A special focus will be made on how to plug additional Kafka tools to a Strimzi installation.
We will also compare Strimzi with other Kafka operators by providing their pros and cons.
Strimzi is a Kubernetes Operator aiming at reducing the cost of deploying Apache Kafka clusters on cloud native infrastructures.
As an operator, Strimzi extends the Kubernetes API by providing resources to natively manage Kafka resources, including:
- Kafka clusters
- Kafka topics
- Kafka users
- Kafka MirrorMaker2 instances
- Kafka Connect instances
The project is currently at the “Sandbox” stage at the Cloud Native Computing Foundation.
Note: The CNCF website defines a “sandbox” project as “Experimental projects not yet widely tested in production on the bleeding edge of technology.”
With Strimzi, deploying a 3 broker tls-encrypted cluster is as simple as applying the following YAML file:
apiVersion: kafka.strimzi.io/v1beta2 kind: Kafka metadata: name: my-cluster spec: kafka: version: 3.2.3 replicas: 3 listeners: - name: plain port: 9092 type: internal tls: false - name: tls port: 9093 type: internal tls: true config: offsets.topic.replication.factor: 3 transaction.state.log.replication.factor: 3 transaction.state.log.min.isr: 2 default.replication.factor: 3 min.insync.replicas: 2 inter.broker.protocol.version: "3.2" storage: type: jbod volumes: - id: 0 type: persistent-claim size: 100Gi deleteClaim: false - id: 1 type: persistent-claim size: 100Gi deleteClaim: false zookeeper: replicas: 3 storage: type: persistent-claim size: 100Gi deleteClaim: false entityOperator: topicOperator: userOperator:
A topic looks like this:
apiVersion: kafka.strimzi.io/v1beta2 kind: KafkaTopic metadata: name: my-topic labels: strimzi.io/cluster: my-cluster spec: partitions: 1 replicas: 1 config: retention.ms: 7200000 segment.bytes: 1073741824
Both of these examples are from the
examples directory of the Strimzi operator.
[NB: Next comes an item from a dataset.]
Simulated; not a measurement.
{"series": "Ions by the loss of Me from BMeₙ, in the gas", "what_changes": "the number of Me ligands, n", "about": "These values are gathered from the members' own records, and the series may have further members that aren't given here. A pair of members is compared in the methods that have both. The methods disagree on it if two put it in opposite orders, each by more than any stated margin, and it's otherwise too close to tell if one is within that margin. Signs are counted likewise. A percentage is null where the mean size is within the margin. Agreement between methods doesn't show that they're right.", "quantities": [{"quantity": "the threshold at 0 K of dissociative attachment, with the electron on what is lost, in eV", "methods_and_checks": ["A threshold is the least energy that an electron has to bring for the parts at rest, with no barrier or resonance calculated, and a negative one means that the step gives out energy. Single points in PySCF, in a triple-zeta basis with diffuse functions (quadruple zeta for CCSD(T)), on ωB97X-D3(BJ) structures, with a shared spin–orbit shift and, unless the value is vertical, zero-point energy. A member may never have been made. Thresholds of attachment aren't checked against measurements."], "members": [{"member": "e⁻ + BMe → B + CH3⁻", "ωB97M-V": 4.0, "PBE0-D3(BJ)": 3.99, "r²SCAN-D4": 3.86, "B2GP-PLYP-D3(BJ)": 3.88, "CCSD(T)": 3.83}, {"member": "e⁻ + BMe2 → BMe + CH3⁻", "ωB97M-V": 3.07, "PBE0-D3(BJ)": 3.52, "r²SCAN-D4": 3.56, "B2GP-PLYP-D3(BJ)": 3.28, "CCSD(T)": 2.99}, {"member": "e⁻ + BMe3 → BMe2 + CH3⁻", "ωB97M-V": 4.43, "PBE0-D3(BJ)": 4.37, "r²SCAN-D4": 4.2, "B2GP-PLYP-D3(BJ)": 4.37, "CCSD(T)": 4.35}], "agreement": {"margin": 0.05, "all methods": {"on_each_member's_sign": {"agree": 3, "disagree": 0}, "on_each_pair's_order": {"agree": 3, "disagree": 0}}, "PBE0-D3(BJ) against ωB97M-V": {"on_each_member's_sign": {"agree": 3, "disagree": 0}, "on_each_pair's_order": {"agree": 3, "disagree": 0}, "mean_difference": 0.127, "mean_absolute_difference_as_percent_of_the_mean_size": 4.5, "mean_absolute_difference_in_changes_between_members_as_percent_of_their_mean_size": 37.5}, "r²SCAN-D4 against ωB97M-V": {"on_each_member's_sign": {"agree": 3, "disagree": 0}, "on_each_pair's_order": {"agree": 3, "disagree": 0}, "mean_difference": 0.04, "mean_absolute_difference_as_percent_of_the_mean_size": 7.5, "mean_absolute_difference_in_changes_between_members_as_percent_of_their_mean_size": 52.9}, "B2GP-PLYP-D3(BJ) against ωB97M-V": {"on_each_member's_sign": {"agree": 3, "disagree": 0}, "on_each_pair's_order": {"agree": 3, "disagree": 0}, "mean_difference": 0.01, "mean_absolute_difference_as_percent_of_the_mean_size": 3.4, "mean_absolute_difference_in_changes_between_members_as_percent_of_their_mean_size": 24.3}, "CCSD(T) against ωB97M-V": {"on_each_member's_sign": {"agree": 3, "disagree": 0}, "on_each_pair's_order": {"agree": 3, "disagree": 0}, "mean_difference": -0.11, "mean_absolute_difference_as_percent_of_the_mean_size": 2.9, "mean_absolute_difference_in_changes_between_members_as_percent_of_their_mean_size": 6.6}}}, {"quantity": "the threshold at 0 K of dissociative ionisation, in eV", "methods_and_checks": ["A threshold is the least energy that an electron has to bring for the parts at rest, with no barrier or resonance calculated, and a negative one means that the step gives out energy. Single points in PySCF, in a triple-zeta basis with diffuse functions (quadruple zeta for CCSD(T)), on ωB97X-D3(BJ) structures, with a shared spin–orbit shift and, unless the value is vertical, zero-point energy. A member may never have been made. The check that follows covers only the members that are marked as within it. On 16 measured thresholds of dissociative ionisation (of halomethanes, three hydrides and three carbonyls), ωB97M-V is off by a mean of 0.25 eV (2.1%), which passes the limit of 3% that was set beforehand, as do its trends."], "members": [{"member": "e⁻ + BMe → B⁺ + CH3 + 2 e⁻", "ωB97M-V": 12.3, "PBE0-D3(BJ)": 12.56, "r²SCAN-D4": 12.49, "B2GP-PLYP-D3(BJ)": 12.3, "CCSD(T)": 12.12}, {"member": "e⁻ + BMe2 → BMe⁺ + CH3 + 2 e⁻", "ωB97M-V": 11.91, "PBE0-D3(BJ)": 11.98, "r²SCAN-D4": 11.78, "B2GP-PLYP-D3(BJ)": 11.84, "CCSD(T)": 11.91}, {"member": "e⁻ + BMe3 → BMe2⁺ + CH3 + 2 e⁻", "ωB97M-V": 10.35, "PBE0-D3(BJ)": 10.37, "r²SCAN-D4": 10.18, "B2GP-PLYP-D3(BJ)": 10.31, "CCSD(T)": 10.47}], "agreement": {"margin": 0.05, "all methods": {"on_each_member's_sign": {"agree": 3, "disagree": 0}, "on_each_pair's_order": {"agree": 3, "disagree": 0}}, "PBE0-D3(BJ) against ωB97M-V": {"on_each_member's_sign": {"agree": 3, "disagree": 0}, "on_each_pair's_order": {"agree": 3, "disagree": 0}, "mean_difference": 0.117, "mean_absolute_difference_as_percent_of_the_mean_size": 1.0, "mean_absolute_difference_in_changes_between_members_as_percent_of_their_mean_size": 12.3}, "r²SCAN-D4 against ωB97M-V": {"on_each_member's_sign": {"agree": 3, "disagree": 0}, "on_each_pair's_order": {"agree": 3, "disagree": 0}, "mean_difference": -0.0367, "mean_absolute_difference_as_percent_of_the_mean_size": 1.4, "mean_absolute_difference_in_changes_between_members_as_percent_of_their_mean_size": 18.5}, "B2GP-PLYP-D3(BJ) against ωB97M-V": {"on_each_member's_sign": {"agree": 3, "disagree": 0}, "on_each_pair's_order": {"agree": 3, "disagree": 0}, "mean_difference": -0.0367, "mean_absolute_difference_as_percent_of_the_mean_size": 0.3, "mean_absolute_difference_in_changes_between_members_as_percent_of_their_mean_size": 3.6}, "CCSD(T) against ωB97M-V": {"on_each_member's_sign": {"agree": 3, "disagree": 0}, "on_each_pair's_order": {"agree": 3, "disagree": 0}, "mean_difference": -0.02, "mean_absolute_difference_as_percent_of_the_mean_size": 0.9, "mean_absolute_difference_in_changes_between_members_as_percent_of_their_mean_size": 15.4}}}, {"quantity": "the threshold at 0 K of dissociative attachment, with the electron on what remains, in eV", "methods_and_checks": ["A threshold is the least energy that an electron has to bring for the parts at rest, with no barrier or resonance calculated, and a negative one means that the step gives out energy. Single points in PySCF, in a triple-zeta basis with diffuse functions (quadruple zeta for CCSD(T)), on ωB97X-D3(BJ) structures, with a shared spin–orbit shift and, unless the value is vertical, zero-point energy. A member may never have been made. Thresholds of attachment aren't checked against measurements."], "members": [{"member": "e⁻ + BMe → B⁻ + CH3", "ωB97M-V": 3.73, "PBE0-D3(BJ)": 3.45, "r²SCAN-D4": 3.15, "B2GP-PLYP-D3(BJ)": 3.61, "CCSD(T)": 3.63}, {"member": "e⁻ + BMe3 → BMe2⁻ + CH3", "ωB97M-V": 4.43, "PBE0-D3(BJ)": 4.41, "r²SCAN-D4": 4.23, "B2GP-PLYP-D3(BJ)": 4.36, "CCSD(T)": 4.24}], "agreement": {"margin": 0.05, "all methods": {"on_each_member's_sign": {"agree": 2, "disagree": 0}, "on_each_pair's_order": {"agree": 1, "disagree": 0}}, "PBE0-D3(BJ) against ωB97M-V": {"on_each_member's_sign": {"agree": 2, "disagree": 0}, "on_each_pair's_order": {"agree": 1, "disagree": 0}, "mean_difference": -0.15, "mean_absolute_difference_as_percent_of_the_mean_size": 3.7, "mean_absolute_difference_in_changes_between_members_as_percent_of_their_mean_size": 37.1}, "r²SCAN-D4 against ωB97M-V": {"on_each_member's_sign": {"agree": 2, "disagree": 0}, "on_each_pair's_order": {"agree": 1, "disagree": 0}, "mean_difference": -0.39, "mean_absolute_difference_as_percent_of_the_mean_size": 9.6, "mean_absolute_difference_in_changes_between_members_as_percent_of_their_mean_size": 54.3}, "B2GP-PLYP-D3(BJ) against ωB97M-V": {"on_each_member's_sign": {"agree": 2, "disagree": 0}, "on_each_pair's_order": {"agree": 1, "disagree": 0}, "mean_difference": -0.095, "mean_absolute_difference_as_percent_of_the_mean_size": 2.3, "mean_absolute_difference_in_changes_between_members_as_percent_of_their_mean_size": 7.1}, "CCSD(T) against ωB97M-V": {"on_each_member's_sign": {"agree": 2, "disagree": 0}, "on_each_pair's_order": {"agree": 1, "disagree": 0}, "mean_difference": -0.145, "mean_absolute_difference_as_percent_of_the_mean_size": 3.6, "mean_absolute_difference_in_changes_between_members_as_percent_of_their_mean_size": 12.9}}}]}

This directory includes many more examples covering all of Strimzi’s capabilities.
An interesting feature of Strimzi is the out-of-the-box security features. By default, intra-broker communication is encrypted with TLS while communication with ZooKeeper is both autenticated and encrypted with mTLS.
The Apache ZooKeeper clusters backing the Kafka instances are not exposed outside of the Kubernetes cluster, providing additionnal security.
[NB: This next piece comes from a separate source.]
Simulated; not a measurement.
{"material": "Cmcm InPO₄(010) on Pmc2₁ InGaN₂(110) [wurtzite (10-10)]", "family": "junctions of semiconductors and insulators", "design": {"substrate": "InGaN2", "film": "InPO4", "fit": 1}, "method": "One abrupt interface between two stoichiometric slabs in vacuum, at 0 K, with the film strained to the substrate. Indices are on the axes of each space group's standard setting. Each crystal was relaxed beforehand in r²SCAN+rVV10 in VASP. The learned potential PET-MAD ranked its faces and endings, and with D3 chose the arrangement, and but for magnetic metals and some other magnets set the film's thinning and inner displacements and each slab's far face, which DFT holds as they are. r²SCAN+rVV10 in our DFT code (PAW, 480 eV, dipole correction) relaxed up to 6 Å on each side of the interface, and the same atoms of each slab alone, for up to three pairs of endings. The values are those of the pair with the highest work of separation less the cost of its two cuts, which is the potential's less what the bare slabs gain in DFT. Band edges are those of the unstrained bulk crystals in HSE06, plus any spin–orbit shift from r²SCAN in VASP, lined up by the atoms' potentials in each slab's middle, and followed to the interface along any field there.", "check_against_measurements": {"summary": "The valence offsets were compared with published measurements on 103 pairs, whatever face was measured, and the conduction offsets on 40, many of them derived from measured gaps. They were 0.91 and 0.93 eV off (root mean square). Half of the valence offsets were within 0.38 eV, but 19 missed by over 1 eV, and the worst by 3.9 eV. Sorted afterwards, those with a face that is said to be made neutral by a partly filled plane, or with a warning of a field, did no better than predicting no change, and those with a gap of over 6 eV were about 1.2 eV off. The work and the dipole are unchecked. About a fifth of the library was added after this comparison: most of its magnets, ordered alloys and semimetals, every crystal of over 24 atoms, and those with Pr, Nd or a noble gas.", "properties": {"valence offset": {"bar": "missed, with a mean error in a change of 0.92 eV, against a bar of 0.35 and 1.76 for predicting no change", "least_change_taken_as_resolved": "0.95 eV"}, "conduction offset": {"bar": "missed, with a mean error in a change of 0.70 eV, against a bar of 0.35 and 1.42 for predicting no change", "least_change_taken_as_resolved": "0.95 eV"}}}, "warnings": ["InGaN₂ is a small ordered cell, which stands for a crystal whose mixed atoms are usually disordered. Its gap and band edges may differ from a random one's by a few tenths of an eV.", "Nothing tests how far the two crystals would react in time, or whether this interface could be grown. Other faces, endings or oxygen contents can give very different values."], "substrate": {"formula": "InGaN2", "space_group": "Pmc2_1", "lattice_lengths_A": [3.341, 5.848, 5.45], "face": "(110)", "cells_in_the_ending": 1, "outer_planes_before_relaxing": "InGaN₂, InGaN₂ at 1.0 Å, InGaN₂ at 3.0 Å", "on_the_relaxed_bare_face": "each element's outermost atom lies at a depth of 0.0 Å for N, 0.1 Å for In and 0.4 Å for Ga", "hse06_gap_eV": 1.59, "r2scan_rvv10_gap_without_spin_orbit_coupling_eV": 0.82, "spin_orbit_coupling_included": true, "bare_ionisation_energy_eV": 5.95, "bare_electron_affinity_eV": 4.36}, "film": {"formula": "InPO4", "space_group": "Cmcm", "lattice_lengths_A": [5.329, 7.944, 6.783], "face": "(010)", "cells_in_the_ending": 1, "outer_planes_before_relaxing": "O₂, P at 0.8 Å, In₂O₂ at 1.8 Å, O₂ at 2.2 Å", "on_the_relaxed_bare_face": "each element's outermost atom lies at a depth of 0.0 Å for O, 1.0 Å for P and 2.0 Å for In", "note": "The lattice lengths are the unstrained crystal's, and the bare levels the strained film's.", "hse06_gap_eV": 4.53, "r2scan_rvv10_gap_without_spin_orbit_coupling_eV": 3.34, "spin_orbit_coupling_included": true, "bare_ionisation_energy_eV": 9.96, "bare_electron_affinity_eV": 5.43}, "fit": "1 cell of InPO₄(010) on 1 of InGaN₂(110), with [100] along [001], in 36.7 Å² and 124 atoms; the film is strained by +2.3% and −0.7% in the plane and −1.0% along its normal", "values": {"valence_offset_eV": -0.95, "conduction_offset_eV": 1.98, "work_of_separation_J_per_m2": 2.32, "shortest_distance_across_A": 1.86, "interface_dipole_eV": 3.05, "alignment": "straddling (type I), with the lower conduction edge in InGaN₂ and the higher valence edge in InGaN₂"}, "standard_errors": {}, "definitions": {"valence_offset_eV": "The film's valence edge less the substrate's.", "conduction_offset_eV": "The film's conduction edge less the substrate's.", "work_of_separation_J_per_m2": "The energy to part the interface into two relaxed slabs, with the film still strained.", "shortest_distance_across_A": "The shortest distance between an atom of the substrate and one of the film.", "interface_dipole_eV": "How far joining raises the film's levels against the substrate's, from where a common vacuum level puts them."}, "search": ["the learned potential PET-MAD, with D3's dispersion, relaxed 32 placings, and has a work of separation of 2.20 J/m² for this one", "InGaN₂ ends, before relaxing and in one cell of its face, in InGaN₂, InGaN₂ at 1.0 Å, InGaN₂ at 3.0 Å", "InPO₄ ends, before relaxing and in one cell of its face, in O₂, P at 0.8 Å, In₂O₂ at 1.8 Å, O₂ at 2.2 Å", "InGaN₂'s indices are on its ordered cell's axes, and its (110) is the (10-10) face of its parent wurtzite"], "other_endings": [], "bonding": "shortest distance across 1.86 Å (O–Ga, the film's atom first); contacts within 1.17 times their covalent radii and 0.7 Å of both atoms' shortest: O–Ga 2.7 per nm² at 1.86 Å, O–In 2.7 per nm² at 2.05 Å, In–N 5.4 per nm² at 2.32 Å", "structure": {"cell_A": [[5.45, 0.0, 0.0], [0.0, 6.736, 0.0], [0.0, 0.0, 56.0]], "symbols": "N In Ga N N Ga In N N In Ga N N Ga In N N In Ga N N Ga In N N In Ga N N Ga In N N In Ga N N Ga In N N In Ga N N Ga In N N In Ga N N Ga In N N In Ga N N Ga In N O O P O O In In O O P O O O O P O O In In O O P O O O O P O O In In O O P O O O O P O O In In O O P O O O O P O O In In O O P O O", "substrate_atoms": 64, "positions_from_the_learned_potential_A": [[4.9, 2.8, 7.21], [2.86, 2.74, 7.31], [2.87, 6.05, 7.53], [4.65, 5.94, 7.19], [1.91, 4.49, 8.01], [5.41, 4.43, 8.04], [5.43, 0.95, 8.04], [2.13, 0.94, 8.2], [4.9, 4.47, 10.02], [2.73, 4.39, 10.08], [2.75, 0.98, 10.13], [4.67, 0.87, 10.1], [1.94, 6.16, 10.94], [5.44, 6.08, 11.0], [5.43, 2.64, 11.01], [2.16, 2.58, 11.08], [4.9, 6.12, 12.9], [2.73, 6.06, 12.93], [2.73, 2.63, 12.97], [4.68, 2.55, 13.02], [1.95, 1.09, 13.85], [0.01, 1.0, 13.9], [0.0, 4.31, 13.94], [2.17, 4.25, 13.97], [4.9, 1.04, 15.8], [2.73, 0.98, 15.83], [2.73, 4.29, 15.87], [4.68, 4.2, 15.92], [1.95, 2.75, 16.75], [0.01, 2.66, 16.8], [0.0, 5.96, 16.84], [2.17, 5.91, 16.87], [4.9, 2.7, 18.7], [2.73, 2.64, 18.74], [2.73, 5.95, 18.77], [4.68, 5.86, 18.82], [1.95, 4.4, 19.65], [0.01, 4.32, 19.7], [0.0, 0.88, 19.74], [2.17, 0.83, 19.77], [4.9, 4.36, 21.6], [2.73, 4.3, 21.64], [2.73, 0.87, 21.67], [4.68, 0.78, 21.72], [1.95, 6.06, 22.56], [0.01, 5.97, 22.6], [0.0, 2.54, 22.64], [2.17, 2.49, 22.67], [4.87, 6.01, 24.46], [2.7, 5.96, 24.58], [2.71, 2.53, 24.61], [4.65, 2.45, 24.58], [1.95, 0.99, 25.54], [0.0, 0.89, 25.4], [5.43, 4.2, 25.46], [2.14, 4.14, 25.66], [4.86, 0.92, 27.22], [2.73, 0.92, 27.6], [2.7, 4.18, 27.65], [4.63, 4.09, 27.45], [1.9, 2.66, 28.62], [0.06, 2.53, 28.11], [0.07, 5.84, 28.15], [2.11, 5.82, 28.62], [5.29, 5.56, 48.15], [4.7, 3.06, 48.81], [4.78, 4.14, 47.82], [3.3, 4.27, 47.11], [0.45, 3.81, 46.68], [1.54, 5.73, 46.78], [2.11, 2.5, 46.54], [0.57, 0.91, 46.48], [3.39, 0.83, 46.59], [4.66, 0.86, 45.65], [4.72, 6.3, 44.85], [4.59, 2.12, 44.81], [2.0, 5.48, 44.77], [1.98, 2.89, 44.52], [1.97, 4.26, 43.87], [0.68, 4.31, 42.99], [3.26, 4.31, 42.99], [4.69, 6.0, 42.77], [4.69, 2.63, 42.77], [3.26, 0.94, 42.55], [0.68, 0.94, 42.55], [1.97, 0.94, 41.66], [1.97, 6.37, 40.88], [1.97, 2.24, 40.88], [4.69, 5.61, 40.73], [4.69, 3.01, 40.73], [4.69, 4.31, 39.95], [3.4, 4.31, 39.06], [0.53, 4.31, 39.06], [1.97, 6.0, 38.84], [1.97, 2.63, 38.84], [0.53, 0.94, 38.62], [3.4, 0.94, 38.62], [4.69, 0.94, 37.73], [4.69, 6.37, 36.95], [4.69, 2.24, 36.94], [1.97, 5.61, 36.8], [1.97, 3.01, 36.8], [1.97, 4.31, 36.02], [0.68, 4.31, 35.13], [3.26, 4.31, 35.13], [4.69, 6.0, 34.91], [4.69, 2.63, 34.9], [3.26, 0.94, 34.68], [0.68, 0.94, 34.68], [1.97, 0.96, 33.78], [1.96, 6.37, 33.02], [1.95, 2.29, 33.05], [4.73, 5.61, 32.84], [4.78, 3.04, 32.85], [4.77, 4.32, 32.06], [3.45, 4.29, 31.18], [0.59, 4.34, 31.12], [2.15, 5.99, 30.93], [2.04, 2.68, 30.94], [0.68, 0.96, 31.05], [3.45, 1.03, 31.42], [4.69, 0.97, 30.53], [4.49, 6.35, 29.85], [4.55, 2.24, 29.68]], "relaxed_positions_A": [[4.9, 2.8, 7.21], [2.86, 2.74, 7.31], [2.87, 6.05, 7.53], [4.65, 5.94, 7.19], [1.91, 4.49, 8.01], [5.41, 4.43, 8.04], [5.43, 0.95, 8.04], [2.13, 0.94, 8.2], [4.9, 4.47, 10.02], [2.73, 4.39, 10.08], [2.75, 0.98, 10.13], [4.67, 0.87, 10.1], [1.94, 6.16, 10.94], [5.44, 6.08, 11.0], [5.43, 2.64, 11.01], [2.16, 2.58, 11.08], [4.9, 6.12, 12.9], [2.73, 6.06, 12.93], [2.73, 2.63, 12.97], [4.68, 2.55, 13.02], [1.95, 1.09, 13.85], [0.01, 1.0, 13.9], [0.0, 4.31, 13.94], [2.17, 4.25, 13.97], [4.9, 1.04, 15.8], [2.73, 0.98, 15.83], [2.73, 4.29, 15.87], [4.68, 4.2, 15.92], [1.95, 2.75, 16.75], [0.01, 2.66, 16.8], [0.0, 5.96, 16.84], [2.17, 5.91, 16.87], [4.9, 2.7, 18.7], [2.73, 2.64, 18.74], [2.73, 5.95, 18.77], [4.68, 5.86, 18.82], [1.95, 4.4, 19.65], [0.01, 4.32, 19.7], [0.0, 0.88, 19.74], [2.17, 0.83, 19.77], [4.9, 4.36, 21.6], [2.73, 4.3, 21.64], [2.73, 0.87, 21.67], [4.68, 0.78, 21.72], [1.95, 6.06, 22.56], [0.01, 5.97, 22.6], [0.0, 2.54, 22.64], [2.17, 2.49, 22.67], [4.87, 6.01, 24.46], [2.7, 5.96, 24.58], [2.71, 2.53, 24.61], [4.65, 2.45, 24.59], [1.95, 1.0, 25.54], [0.0, 0.89, 25.4], [5.43, 4.2, 25.47], [2.14, 4.14, 25.67], [4.86, 0.92, 27.22], [2.73, 0.92, 27.61], [2.7, 4.18, 27.66], [4.63, 4.09, 27.46], [1.9, 2.66, 28.62], [0.06, 2.52, 28.11], [0.07, 5.84, 28.16], [2.11, 5.81, 28.62], [5.29, 5.57, 48.15], [4.7, 3.06, 48.81], [4.79, 4.14, 47.81], [3.3, 4.27, 47.1], [0.45, 3.81, 46.68], [1.54, 5.73, 46.78], [2.11, 2.5, 46.53], [0.57, 0.91, 46.48], [3.39, 0.83, 46.58], [4.66, 0.86, 45.64], [4.72, 6.3, 44.85], [4.6, 2.12, 44.81], [2.0, 5.49, 44.77], [1.98, 2.89, 44.52], [1.97, 4.26, 43.87], [0.68, 4.31, 42.99], [3.26, 4.31, 42.99], [4.69, 6.0, 42.77], [4.69, 2.63, 42.77], [3.26, 0.94, 42.55], [0.68, 0.94, 42.55], [1.97, 0.94, 41.66], [1.97, 6.38, 40.88], [1.97, 2.25, 40.88], [4.69, 5.61, 40.73], [4.69, 3.01, 40.73], [4.69, 4.31, 39.95], [3.4, 4.31, 39.06], [0.53, 4.31, 39.06], [1.97, 6.0, 38.84], [1.97, 2.63, 38.84], [0.54, 0.94, 38.61], [3.4, 0.94, 38.61], [4.69, 0.94, 37.72], [4.69, 6.38, 36.95], [4.7, 2.25, 36.94], [1.97, 5.61, 36.8], [1.97, 3.01, 36.8], [1.97, 4.31, 36.02], [0.68, 4.31, 35.12], [3.26, 4.31, 35.12], [4.69, 6.0, 34.91], [4.69, 2.63, 34.9], [3.26, 0.94, 34.68], [0.68, 0.94, 34.68], [1.97, 0.95, 33.78], [1.96, 6.37, 33.02], [1.95, 2.29, 33.05], [4.73, 5.61, 32.84], [4.78, 3.03, 32.85], [4.77, 4.32, 32.06], [3.45, 4.28, 31.18], [0.59, 4.34, 31.12], [2.16, 5.98, 30.94], [2.05, 2.67, 30.94], [0.69, 0.95, 31.03], [3.45, 1.03, 31.42], [4.69, 0.96, 30.52], [4.48, 6.35, 29.84], [4.55, 2.23, 29.68]], "largest_force_eV_per_A": 0.056}, "run_times": ["structure search with the learned potential PET-MAD and D3 (124 atoms): 301 s on 16 vCPUs (AMD EPYC).", "r²SCAN+rVV10 potentials and edges of a bulk crystal in our DFT code, 2 runs (8 to 12 atoms): 4 to 8 s each on 16 vCPUs (AMD EPYC).", "HSE06 band edges of a bulk crystal in our DFT code, 2 runs (8 to 12 atoms): 18 to 22 s each on 16 vCPUs (AMD EPYC).", "r²SCAN+rVV10 relaxation of a slab in our DFT code, 3 runs (60 to 124 atoms): 53 to 280 s each on 16 vCPUs (AMD EPYC, Intel Xeon).", "r²SCAN+rVV10 single point of a slab in our DFT code, 3 runs (60 to 124 atoms): 31 to 386 s each on 16 vCPUs (Intel Xeon)."]}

Kubernetes comes with its own solution for managing distributed stateful applications: StatefulSets.
The official documentation states:
(StatefulSets) manages the deployment and scaling of a set of Pods, and provides guarantees about the ordering and uniqueness of these Pods.
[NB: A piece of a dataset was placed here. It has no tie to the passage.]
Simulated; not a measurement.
{"formula": "La8Sb5Te", "space_group": "I-4", "property": "orbital make-up of the electronic states", "method": {"name": "r²SCAN+rVV10, with Löwdin's projections of the states", "program": "our DFT code", "known_error": "In our tests on 61 crystals, our DFT code and VASP agreed within 0.05 eV on a centre and 1 point on a share nine times in ten, but another choice of orbitals often changes a share by 10 to 60% of itself, and typically moves a centre by 0.1 eV, or by 0.3 for an early metal's d and 0.7 for a metal's p."}, "notes": ["Our DFT code projects the states on free atoms' orbitals, made orthogonal by Löwdin's method, and our own script averages over energy, so counts and shares are approximate.", "The values leave out spin–orbit coupling."], "caution": "The crystal's structure or ground state is in some doubt; see the notes after the results.", "values": {"filled_shells": null, "shares_at_the_fermi_level_percent": null}, "structure": {"cell": {"a": 9.651, "c": 9.672}, "sites": [["La", "8g", 0.0718, 0.1774, 0.3037], ["La", "8g", 0.0722, 0.3194, 0.9437], ["Sb", "2a", 0, 0, 0], ["Sb", "8g", 0.1251, 0.2499, 0.6239], ["Te", "2c", 0, 0.5, 0.25]], "relaxed_in": "r²SCAN+rVV10", "starting_structure": "a calculated one from the Alexandria database"}, "ground_state": {"method": "r²SCAN+rVV10", "program": "our DFT code", "energy_above_hull_meV_per_atom": 29, "magnetic_order": "ferromagnetic", "kind_of_order_is_decided_in_this_method": false}, "notes_on_the_results": {"notes": ["A run for this analysis departs from the ground state's: a moment differs by 0.41 μB. So one of the two isn't converged, or they are in different states. For that reason its figures, which follow, don't count as the crystal's values. Filled states per atom, of the shells that this analysis covers, with their centre, and in brackets their mean energies around the 10% and the 90% mark: La 5d, 2.2 electrons at −2.05 eV (−6.49 to −0.14); La 4f, 0.1 electrons at −1.69 eV (−4.20 to −0.10); Sb 5s, 1.5 electrons at −9.26 eV (−9.52 to −8.95); Sb 5p, 3.6 electrons at −2.53 eV (−3.50 to −1.77); Te 5s, 1.6 electrons at −12.10 eV (−12.12 to −11.99); Te 5p, 4.3 electrons at −3.97 eV (−4.33 to −2.69). Energies are from the Fermi level, and states are counted down to −12 eV, or −17 for La 5d, Sb 5s, Sb 5p, Te 5s and Te 5p. A shell may have gaps between its marks, and a little weight in a distant band can pull either one far out. The d shell of La is wide enough to take in part of its neighbours' states, so its count can be too high. The f shell of La is empty in the free atom, so what is counted in it is mixed in from other states, and depends much on the projection.", "A run for this analysis departs from the ground state's: a moment differs by 0.41 μB. So one of the two isn't converged, or they are in different states. For that reason its figures, which follow, don't count as the crystal's values. States at the Fermi level, per eV and per atom of each element: La 5d 1.469, La 4f 0.142, Sb 5s 0.009, Sb 5p 0.176, Te 5s 0.009 and Te 5p 0.109. So the states there are 79% La 5d, 8% La 4f, 6% Sb 5p, 1% Te 5p and 6% in other orbitals. The d shell of La is wide enough to take in part of its neighbours' states, so its share can be too high. The f shell of La is empty in the free atom, so its share depends much on the projection. All the states, of both spins, per eV and atom: 1.062 at the Fermi level. Below it they average 1.195 over 0.3 eV and 0.342 over 1.5 eV, and above it 0.815 and 1.197. Within 1.5 eV of the Fermi level, and averaged over about 0.1 eV, that density is highest (3.21) at the upper end of that range. Unaveraged, it is under 0.002, as in a gap or a very light band, from about −1.27 to −0.72 eV.", "The remaining notes are on the crystal's structure and ground state.", "The magnetic order is undecided, since the lowest states are too close to rank with confidence. DFT often gives a metal weak moments that the real one lacks, so this one's may not be real."]}, "run_times": {"this_property": ["Our DFT code, r²SCAN+rVV10 single point with density of states, 2 runs (14 atoms, 10×10×10 k-mesh for the density of states, spin-polarised): 7.7 min (5×5×5 k-mesh) and 12 min (8×8×8 k-mesh) on 16 vCPUs (Intel Xeon)."]}}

While StatfulSets have the benefit of being Kubernetes native resources, they have some limitations.
Here are a few examples:
- Scaling up and down is linear. If you have a StatefulSet with 3 pods: pod-1, pod-2, pod-3, scaling up will create pod-4 and scaling down can only delete pod-4. This can be an issue when you want to eliminate a particular pod of your deployment. Applied to Kafka, you might be in a situation where a bad topic can make a broker instable, with StatefulSets you can not delete this particular broker and scale out a new fresh broker.
- All the pods share the same specs (CPU, Mem, # of PVCs, etc.)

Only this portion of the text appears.